Simple amplitude control
When you're changing the amplitude of a sound, if the amplitude is changed very suddenly and significantly, it may create a sudden discontinuity in the waveform which will be heard as a high-frequency click. (That phenomenon is demonstrated in the example "Click resulting from amplitude change".) To avoid that problem, it's necessary to interpolate sample-by-sample from the old amplitude value to the new value, over some small period of time, to create a slightly more gentle fade to the new amplitude factor. This patch shows one way to accomplish that.
The line~ object is very useful as a control signal. It generates a constant signal value, and can change smoothly in a straight line from its current value to a new value over a specified period of time. Once it arrives at its destination value, it stays there until told to go to a new value.
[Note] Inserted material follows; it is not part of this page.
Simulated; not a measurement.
{"formula": "Eu2Cu(SO4)2(TeO3)2", "space_group": "P-1", "property": "band gap", "method": {"name": "HSE06, without phonons or spin–orbit coupling", "program": "dft", "known_error": "In our tests on 44 magnetic insulators of 3d metals, HSE06 missed the measured gap, mostly an edge of absorption, by 0.7 eV on average, and was usually too wide."}, "notes": ["The least direct gap is taken within one spin.", "HSE06 with spin–orbit coupling isn't set up here for magnets.", "Spin–orbit coupling, which is left out, splits a partly filled f shell, and may change this gap markedly.", "Coordinates of k are in the reciprocal axes of the conventional cell.", "The remaining notes are on the crystal's structure and ground state.", "r²SCAN can make the volume of a compound of divalent Eu 5% too small. It also binds trivalent Eu too weakly, by about 0.6 eV for each Eu atom beyond its usual error, in our test against measurement.", "r²SCAN can give a metal moments that are too large, or that the real one lacks, and can choose the wrong order."], "caution": "The crystal's structure or ground state is in some doubt; see the notes after the results.", "values": {"band_gap_eV": 1.85, "gap_type": "indirect, but nearly direct", "valence_top_at": "zone-boundary point k = (0, 0.5, 0.5)", "conduction_bottom_at": "zone-boundary point k = (0.5, 0, 0)", "least_direct_gap_eV": 1.87, "least_direct_gap_at": "zone-boundary point k = (0, 0.5, 0.5)", "band_gap_with_spin_orbit_eV": null}, "structure": {"cell": {"a": 5.169, "b": 7.976, "c": 8.287, "alpha": 61.48, "beta": 74.55, "gamma": 85.27}, "sites": [["Eu", "2i", 0.0646, 0.2506, 0.5178], ["Cu", "1a", 0, 0, 0], ["Te", "2i", 0.4932, 0.729, 0.1482], ["S", "2i", 0.2609, 0.7443, 0.7556], ["O", "2i", 0.1567, 0.5835, 0.7435], ["O", "2i", 0.1367, 0.7421, 0.937], ["O", "2i", 0.1888, 0.9191, 0.5957], ["O", "2i", 0.2538, 0.9288, 0.1486], ["O", "2i", 0.2677, 0.5627, 0.3858], ["O", "2i", 0.2635, 0.1796, 0.7714], ["O", "2i", 0.4454, 0.2642, 0.2726]], "relaxed_in": "r²SCAN", "starting_structure": "a measured one from the Crystallography Open Database"}, "ground_state": {"method": "r²SCAN", "program": "dft", "energy_above_hull_meV_per_atom": 0, "band_gap_eV": 0.0, "band_gap_with_spin_orbit_eV": 0.0, "magnetic_order": "ferromagnetic", "kind_of_order_is_decided_in_this_method": false}, "notes_on_the_results": {"notes": ["Both edges belong to the majority spin.", "The structure was relaxed as a metal's, since r²SCAN leaves it no gap.", "The remaining notes are on the crystal's structure and ground state.", "Its Eu has a moment of about 6 μB, which marks it as trivalent, or nearly so. The real trivalent ion has no moment in its ground state, since its orbital moment, which is left out here, cancels its spin. r²SCAN also puts its one empty majority-spin 4f level at or just above the Fermi level, which closes any real gap or makes it far too narrow.", "The magnetic order is undecided, since the lowest states are too close to rank with confidence.", "The ground state's Fermi level lies about 0.2 eV below a gap of about 1.0 eV, with 2 holes between them for every 21 atoms. r²SCAN puts europium's filled 4f states too high, which often closes a gap, and then makes its magnetic order unreliable. In that functional the crystal's electrons nearly fill whole bands, so the real one may well be a semiconductor."]}, "run_times": {"this_property": ["HSE06 single point with band energies (21 atoms, 72 k-points, bands at 4 k-points, spin-polarised): 95 s on 32 vCPUs (AMD EPYC)."]}}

It expects a transition time in milliseconds in its right inlet, followed by a destination value in the left inlet. The destination value and transition time can also be specified as a list in the left inlet. For example, if line~ is currently outputting a constant value of 0.1, and it gets the message 0.9 250, it will transition linearly from 0.1 to 0.9 over 1/4 of a second (11,025 samples if the sampling rate is 44,100 Hz), outputting the appropriate intermediate values for each sample, creating a smooth fade.
It's recommended always to do such an interpolation when changing the amplitude of a sound, to avoid clicks. A few objects, such as live.gain~, have this sort of linear interpolation built in, and will fade quickly to whatever new amplitude value is received.